SafeCode.org: Software Security Guidance for Agile Practitioners

Wakefield, Ma. – July 17, 2012 – The Software Assurance Forum for Excellence in Code (SAFECode), a non-profit organization exclusively dedicated to increasing trust in information and communications technology products and services through the advancement of effective software assurance methods, today released “Practical Security Stories and Security Tasks for Agile Development Environments.” This new paper provides practical software security guidance to Agile practitioners in the form of security-focused stories and security tasks they can easily integrate into their Agile-based development environments. The paper is the outcome of a collaboration of SAFECode members working to simplify the process for addressing security assurance tasks as part of an Agile development methodology.

“A number of SAFECode members recognized the natural tension between the dynamic nature of Agile development methodologies and more formalized processes for secure software development. After working on various ways we could better insert the most important elements of the security process into a standard Agile development process, we came up with this relatively simple approach of presenting security-focused stories with associated security tasks, alongside operational security tasks and those that most often require the support of a security expert,” said Vishal Asthana, a lead author of the paper and Senior Principle Software Engineer, Product Security Group, Symantec Corp. “A small group of us have been piloting the approach within our own teams and have seen enough early value that we felt it would be beneficial to share the approach with the broader community.”

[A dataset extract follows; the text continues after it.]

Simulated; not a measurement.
{"formula": "VZn2", "space_group": "I4/mmm", "property": "plasma frequency and Fermi velocity", "method": {"name": "r²SCAN", "program": "The DFT code and BoltzTraP2 26.3.1", "known_error": "In our tests on 28 metals, its plasma frequencies missed the measured ones by 13% in the median and were mostly too high, most of all in the magnets Fe and FeSn, at 1.7 and 2.6 times the measured."}, "notes": ["BoltzTraP2 interpolated the bands from 399 irreducible k-points. The sums over the Fermi surface are at 300 K, without spin–orbit coupling, averaged over magnetic domains. The plasma frequency is Drude's, unscreened. All electrons are taken to have one mean free path λ, which isn't calculated. Correlations that make electrons heavier are left out.", "These are the figures of the magnetic order that is given, and can change much with that order.", "The remaining notes are on the crystal's structure and ground state.", "r²SCAN's large moments on V made several metals' volumes over 5% too large in our tests."], "caution": "The crystal's structure or ground state is in some doubt; see the notes after the results.", "structure": {"cell": {"a": 2.627, "c": 12.012}, "sites": [["V", "2a", 0, 0, 0], ["Zn", "4e", 0, 0, 0.3327]], "relaxed_in": "r²SCAN", "starting_structure": "a calculated one from the Alexandria database"}, "values": {"plasma_frequency_eV": 4.37, "rms_fermi_velocity_1e5_m_per_s": 5.77, "resistivity_times_mean_free_path_1e-16_ohm_m2": 17.4, "lowest_plasma_frequency_eV": 3.07, "highest_plasma_frequency_eV": 4.9, "resistivity_times_mean_free_path_along_best_axis_1e-16_ohm_m2": 14.2, "resistivity_times_mean_free_path_along_worst_axis_1e-16_ohm_m2": 31.7}, "ground_state": {"method": "r²SCAN", "program": "dft", "energy_above_hull_meV_per_atom": 0, "magnetic_order": "antiferromagnetic"}, "notes_on_the_results": {"notes": ["The plasma frequency is 4.90 eV in the ab plane and 3.07 along c, with a root mean square of 4.37. On their own k-mesh, these sums have 0.30 states per eV and atom at the Fermi level.", "The resistivity times λ is 14.2 × 10⁻¹⁶ Ω m² in the ab plane and 31.7 along c, with a harmonic mean of 17.4.", "The remaining notes are on the crystal's structure and ground state.", "Only some starts reach its moments, and DFT often gives such a metal moments that the real one lacks, so this one's may not be real.", "In its magnetic order, a distortion strains the crystal by up to 1.0%, which is averaged out in the structure that is given."]}, "run_times": {"this_property": ["r²SCAN single point with band energies, 2 runs (6 atoms, 1,080 k-points, spin-polarised): 11 s (bands at 165 k-points) and 14 s (bands at 399 k-points) on 16 vCPUs (AMD EPYC).", "BoltzTraP2, band interpolation and Boltzmann transport, 2 runs (6 atoms, 6 bands): 8 s (165 irreducible k-points) and 9 s (399 irreducible k-points) on 4 vCPUs (AMD EPYC).", "r²SCAN single point with band energies (6 atoms, 1,080 k-points, bands at 320 k-points, spin-polarised): 13 s on 16 vCPUs (AMD EPYC).", "Together these used 11 vCPU-minutes."]}}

In an Agile development process, necessary changes are incorporated in a dynamic fashion. Cycles/sprints are very short, usually no more than two to four weeks, making it extremely difficult for software development teams to comply with long lists of security assurance tasks. This paper addresses this challenge by translating secure development practices into a language and format that Agile practitioners can more readily act upon as part of a standard Agile methodology. To further simplify things, the recommended security tasks are broken down by roles, including architects, developers and testers, and separately lists the tasks that most often require specialized skills from security experts.